What the exercise asks:
When you reach the line containing "At the PBE+D3(BJ)" in the entries below, start writing out each line exactly, and stop after the line containing "of 239 cm⁻¹.".

Records supplied:
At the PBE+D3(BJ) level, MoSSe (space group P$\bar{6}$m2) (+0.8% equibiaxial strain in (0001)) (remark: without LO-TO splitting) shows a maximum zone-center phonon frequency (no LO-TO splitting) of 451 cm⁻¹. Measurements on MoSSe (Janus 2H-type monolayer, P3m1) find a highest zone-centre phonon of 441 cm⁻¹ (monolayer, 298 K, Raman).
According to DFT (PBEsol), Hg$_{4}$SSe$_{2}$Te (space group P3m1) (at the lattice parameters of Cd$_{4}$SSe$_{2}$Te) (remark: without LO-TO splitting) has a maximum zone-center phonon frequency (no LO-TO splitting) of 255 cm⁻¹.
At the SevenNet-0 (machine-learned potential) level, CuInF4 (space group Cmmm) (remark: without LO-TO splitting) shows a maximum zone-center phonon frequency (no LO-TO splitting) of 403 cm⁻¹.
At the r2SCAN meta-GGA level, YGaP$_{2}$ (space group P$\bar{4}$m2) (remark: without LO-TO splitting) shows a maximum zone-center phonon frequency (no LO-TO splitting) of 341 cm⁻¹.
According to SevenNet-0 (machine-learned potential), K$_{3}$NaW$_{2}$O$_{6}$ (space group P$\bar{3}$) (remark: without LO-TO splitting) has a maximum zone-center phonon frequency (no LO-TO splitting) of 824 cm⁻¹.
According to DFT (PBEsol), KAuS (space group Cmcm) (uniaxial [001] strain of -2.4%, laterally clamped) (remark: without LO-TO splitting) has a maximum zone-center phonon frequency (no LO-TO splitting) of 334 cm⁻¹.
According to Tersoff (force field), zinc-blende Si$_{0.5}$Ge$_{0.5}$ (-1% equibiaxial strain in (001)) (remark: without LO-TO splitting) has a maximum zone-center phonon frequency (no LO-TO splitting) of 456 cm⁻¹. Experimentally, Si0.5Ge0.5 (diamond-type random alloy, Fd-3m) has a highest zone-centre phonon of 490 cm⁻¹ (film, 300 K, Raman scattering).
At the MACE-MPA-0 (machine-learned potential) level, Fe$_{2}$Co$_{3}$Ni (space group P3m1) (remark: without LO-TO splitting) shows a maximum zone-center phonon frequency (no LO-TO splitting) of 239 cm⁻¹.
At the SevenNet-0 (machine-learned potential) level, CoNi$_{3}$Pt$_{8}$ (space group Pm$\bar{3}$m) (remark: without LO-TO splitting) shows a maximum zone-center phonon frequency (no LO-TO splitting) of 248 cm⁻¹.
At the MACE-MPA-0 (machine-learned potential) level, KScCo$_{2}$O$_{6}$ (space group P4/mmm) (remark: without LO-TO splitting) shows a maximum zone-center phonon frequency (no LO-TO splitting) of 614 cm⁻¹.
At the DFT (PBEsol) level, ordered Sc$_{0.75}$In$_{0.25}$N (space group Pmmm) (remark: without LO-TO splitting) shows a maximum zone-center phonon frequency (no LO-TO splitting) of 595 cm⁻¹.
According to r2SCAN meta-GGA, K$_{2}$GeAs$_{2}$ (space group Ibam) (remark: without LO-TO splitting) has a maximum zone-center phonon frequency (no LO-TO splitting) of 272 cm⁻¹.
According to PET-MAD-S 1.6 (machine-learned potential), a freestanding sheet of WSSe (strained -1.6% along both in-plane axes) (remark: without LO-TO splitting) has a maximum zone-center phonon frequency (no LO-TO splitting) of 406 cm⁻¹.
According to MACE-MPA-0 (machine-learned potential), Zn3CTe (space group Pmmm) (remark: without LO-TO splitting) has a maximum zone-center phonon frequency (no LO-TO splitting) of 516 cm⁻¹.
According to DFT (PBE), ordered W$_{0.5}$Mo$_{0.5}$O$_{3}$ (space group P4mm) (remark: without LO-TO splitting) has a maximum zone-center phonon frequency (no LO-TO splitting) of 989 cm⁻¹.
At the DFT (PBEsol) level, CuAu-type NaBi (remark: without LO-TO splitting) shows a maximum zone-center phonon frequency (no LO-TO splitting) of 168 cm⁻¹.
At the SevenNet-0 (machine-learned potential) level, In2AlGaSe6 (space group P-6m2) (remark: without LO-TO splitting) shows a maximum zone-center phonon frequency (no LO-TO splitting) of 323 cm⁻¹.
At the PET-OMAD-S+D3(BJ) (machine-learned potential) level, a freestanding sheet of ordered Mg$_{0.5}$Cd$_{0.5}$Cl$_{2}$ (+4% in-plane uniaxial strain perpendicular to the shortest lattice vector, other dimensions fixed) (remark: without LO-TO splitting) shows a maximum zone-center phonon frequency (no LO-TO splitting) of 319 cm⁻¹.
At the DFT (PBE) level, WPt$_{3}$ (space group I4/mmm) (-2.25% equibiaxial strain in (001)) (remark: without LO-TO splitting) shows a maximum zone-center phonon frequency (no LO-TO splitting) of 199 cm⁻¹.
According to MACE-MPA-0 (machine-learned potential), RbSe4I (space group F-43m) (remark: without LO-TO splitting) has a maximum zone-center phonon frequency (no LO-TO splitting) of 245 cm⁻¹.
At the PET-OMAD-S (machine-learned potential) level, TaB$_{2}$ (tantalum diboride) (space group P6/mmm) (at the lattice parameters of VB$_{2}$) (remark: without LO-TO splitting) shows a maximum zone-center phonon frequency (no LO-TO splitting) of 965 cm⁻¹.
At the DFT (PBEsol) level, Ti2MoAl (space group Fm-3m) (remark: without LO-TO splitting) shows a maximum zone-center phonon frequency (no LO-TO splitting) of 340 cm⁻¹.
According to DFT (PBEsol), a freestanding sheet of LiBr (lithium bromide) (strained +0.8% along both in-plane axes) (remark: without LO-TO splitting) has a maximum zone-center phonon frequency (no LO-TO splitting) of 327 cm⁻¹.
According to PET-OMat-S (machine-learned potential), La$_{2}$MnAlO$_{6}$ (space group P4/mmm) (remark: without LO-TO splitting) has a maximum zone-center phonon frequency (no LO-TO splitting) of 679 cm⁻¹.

---

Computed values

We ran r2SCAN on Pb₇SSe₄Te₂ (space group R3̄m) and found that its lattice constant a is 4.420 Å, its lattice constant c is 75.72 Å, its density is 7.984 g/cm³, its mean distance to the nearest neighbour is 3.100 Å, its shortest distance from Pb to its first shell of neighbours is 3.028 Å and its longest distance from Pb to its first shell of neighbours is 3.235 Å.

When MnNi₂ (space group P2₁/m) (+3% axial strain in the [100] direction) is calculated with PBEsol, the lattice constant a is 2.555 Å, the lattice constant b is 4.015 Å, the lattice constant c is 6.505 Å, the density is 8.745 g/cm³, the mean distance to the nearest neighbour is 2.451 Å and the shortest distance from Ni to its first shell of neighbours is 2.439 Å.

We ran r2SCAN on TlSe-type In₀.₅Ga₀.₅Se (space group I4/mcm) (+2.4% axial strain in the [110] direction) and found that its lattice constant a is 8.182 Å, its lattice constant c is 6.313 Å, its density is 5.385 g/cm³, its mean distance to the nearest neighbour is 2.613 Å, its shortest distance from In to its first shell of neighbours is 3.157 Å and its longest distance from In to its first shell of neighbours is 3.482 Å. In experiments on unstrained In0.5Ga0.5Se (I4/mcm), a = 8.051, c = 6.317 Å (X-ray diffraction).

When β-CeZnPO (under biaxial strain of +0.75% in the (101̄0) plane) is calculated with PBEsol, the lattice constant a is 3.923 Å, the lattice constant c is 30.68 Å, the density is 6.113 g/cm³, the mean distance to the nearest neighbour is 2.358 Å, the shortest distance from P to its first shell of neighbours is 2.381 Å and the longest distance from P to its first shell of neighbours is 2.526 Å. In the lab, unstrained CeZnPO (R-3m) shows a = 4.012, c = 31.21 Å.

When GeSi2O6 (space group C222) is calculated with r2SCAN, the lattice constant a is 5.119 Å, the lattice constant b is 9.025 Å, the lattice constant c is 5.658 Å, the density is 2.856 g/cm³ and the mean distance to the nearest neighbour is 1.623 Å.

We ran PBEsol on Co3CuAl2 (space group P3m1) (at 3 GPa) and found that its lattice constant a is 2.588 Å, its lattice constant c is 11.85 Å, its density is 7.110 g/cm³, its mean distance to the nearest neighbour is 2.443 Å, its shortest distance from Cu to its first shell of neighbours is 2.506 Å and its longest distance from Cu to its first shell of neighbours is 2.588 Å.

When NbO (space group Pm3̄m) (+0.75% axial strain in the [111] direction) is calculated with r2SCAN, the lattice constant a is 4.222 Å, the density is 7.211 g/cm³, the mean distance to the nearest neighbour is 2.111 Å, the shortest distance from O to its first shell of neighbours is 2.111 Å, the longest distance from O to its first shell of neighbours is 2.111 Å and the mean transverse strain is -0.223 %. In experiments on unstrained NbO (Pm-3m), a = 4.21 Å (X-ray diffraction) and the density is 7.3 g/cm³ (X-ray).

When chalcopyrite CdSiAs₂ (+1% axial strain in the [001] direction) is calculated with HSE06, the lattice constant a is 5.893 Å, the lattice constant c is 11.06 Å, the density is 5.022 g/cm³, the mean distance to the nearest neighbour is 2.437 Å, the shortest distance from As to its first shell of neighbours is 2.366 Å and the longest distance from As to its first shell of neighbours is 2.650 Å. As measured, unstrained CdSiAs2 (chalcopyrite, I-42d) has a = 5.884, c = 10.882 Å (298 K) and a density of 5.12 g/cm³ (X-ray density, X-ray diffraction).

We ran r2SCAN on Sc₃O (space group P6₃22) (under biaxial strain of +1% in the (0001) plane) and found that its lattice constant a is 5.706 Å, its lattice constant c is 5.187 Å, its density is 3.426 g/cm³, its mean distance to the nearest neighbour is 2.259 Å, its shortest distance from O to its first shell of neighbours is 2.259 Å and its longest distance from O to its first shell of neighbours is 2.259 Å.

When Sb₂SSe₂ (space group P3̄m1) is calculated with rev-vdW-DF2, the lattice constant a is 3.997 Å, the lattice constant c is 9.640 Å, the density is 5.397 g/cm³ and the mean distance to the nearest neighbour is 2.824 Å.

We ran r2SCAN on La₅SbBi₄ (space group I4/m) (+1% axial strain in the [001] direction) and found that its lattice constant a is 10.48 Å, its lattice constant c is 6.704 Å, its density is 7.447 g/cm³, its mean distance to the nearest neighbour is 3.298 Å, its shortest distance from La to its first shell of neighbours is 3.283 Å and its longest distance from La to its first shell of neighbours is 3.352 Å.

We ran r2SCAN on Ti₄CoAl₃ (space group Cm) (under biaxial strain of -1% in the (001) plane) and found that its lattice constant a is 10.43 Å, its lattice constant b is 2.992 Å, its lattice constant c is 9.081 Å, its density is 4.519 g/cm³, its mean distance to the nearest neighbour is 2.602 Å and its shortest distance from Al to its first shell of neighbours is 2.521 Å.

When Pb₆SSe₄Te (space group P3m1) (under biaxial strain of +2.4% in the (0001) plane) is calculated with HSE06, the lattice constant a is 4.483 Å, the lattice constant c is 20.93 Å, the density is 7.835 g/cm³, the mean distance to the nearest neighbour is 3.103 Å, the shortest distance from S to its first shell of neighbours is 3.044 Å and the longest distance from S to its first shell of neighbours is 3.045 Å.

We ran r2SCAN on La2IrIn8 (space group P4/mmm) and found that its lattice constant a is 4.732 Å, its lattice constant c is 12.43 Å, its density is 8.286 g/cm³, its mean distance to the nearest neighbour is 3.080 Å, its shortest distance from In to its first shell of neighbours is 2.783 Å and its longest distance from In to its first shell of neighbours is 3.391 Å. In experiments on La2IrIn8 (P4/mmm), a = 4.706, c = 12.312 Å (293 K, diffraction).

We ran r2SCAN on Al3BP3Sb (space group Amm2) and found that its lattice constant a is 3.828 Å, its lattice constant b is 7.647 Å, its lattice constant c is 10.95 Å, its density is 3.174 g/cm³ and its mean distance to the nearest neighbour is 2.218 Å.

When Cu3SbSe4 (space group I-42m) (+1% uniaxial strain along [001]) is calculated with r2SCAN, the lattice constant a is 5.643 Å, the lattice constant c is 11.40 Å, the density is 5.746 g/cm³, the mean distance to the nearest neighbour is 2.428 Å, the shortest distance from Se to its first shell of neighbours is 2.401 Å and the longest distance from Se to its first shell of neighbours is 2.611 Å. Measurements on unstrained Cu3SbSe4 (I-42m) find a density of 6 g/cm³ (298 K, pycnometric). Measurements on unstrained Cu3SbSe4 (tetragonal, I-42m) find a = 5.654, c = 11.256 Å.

Response box:
At the PBE+D3(BJ) level, MoSSe (space group P$\bar{6}$m2) (+0.8% equibiaxial strain in (0001)) (remark: without LO-TO splitting) shows a maximum zone-center phonon frequency (no LO-TO splitting) of 451 cm⁻¹. Measurements on MoSSe (Janus 2H-type monolayer, P3m1) find a highest zone-centre phonon of 441 cm⁻¹ (monolayer, 298 K, Raman).
According to DFT (PBEsol), Hg$_{4}$SSe$_{2}$Te (space group P3m1) (at the lattice parameters of Cd$_{4}$SSe$_{2}$Te) (remark: without LO-TO splitting) has a maximum zone-center phonon frequency (no LO-TO splitting) of 255 cm⁻¹.
At the SevenNet-0 (machine-learned potential) level, CuInF4 (space group Cmmm) (remark: without LO-TO splitting) shows a maximum zone-center phonon frequency (no LO-TO splitting) of 403 cm⁻¹.
At the r2SCAN meta-GGA level, YGaP$_{2}$ (space group P$\bar{4}$m2) (remark: without LO-TO splitting) shows a maximum zone-center phonon frequency (no LO-TO splitting) of 341 cm⁻¹.
According to SevenNet-0 (machine-learned potential), K$_{3}$NaW$_{2}$O$_{6}$ (space group P$\bar{3}$) (remark: without LO-TO splitting) has a maximum zone-center phonon frequency (no LO-TO splitting) of 824 cm⁻¹.
According to DFT (PBEsol), KAuS (space group Cmcm) (uniaxial [001] strain of -2.4%, laterally clamped) (remark: without LO-TO splitting) has a maximum zone-center phonon frequency (no LO-TO splitting) of 334 cm⁻¹.
According to Tersoff (force field), zinc-blende Si$_{0.5}$Ge$_{0.5}$ (-1% equibiaxial strain in (001)) (remark: without LO-TO splitting) has a maximum zone-center phonon frequency (no LO-TO splitting) of 456 cm⁻¹. Experimentally, Si0.5Ge0.5 (diamond-type random alloy, Fd-3m) has a highest zone-centre phonon of 490 cm⁻¹ (film, 300 K, Raman scattering).
At the MACE-MPA-0 (machine-learned potential) level, Fe$_{2}$Co$_{3}$Ni (space group P3m1) (remark: without LO-TO splitting) shows a maximum zone-center phonon frequency (no LO-TO splitting) of 239 cm⁻¹.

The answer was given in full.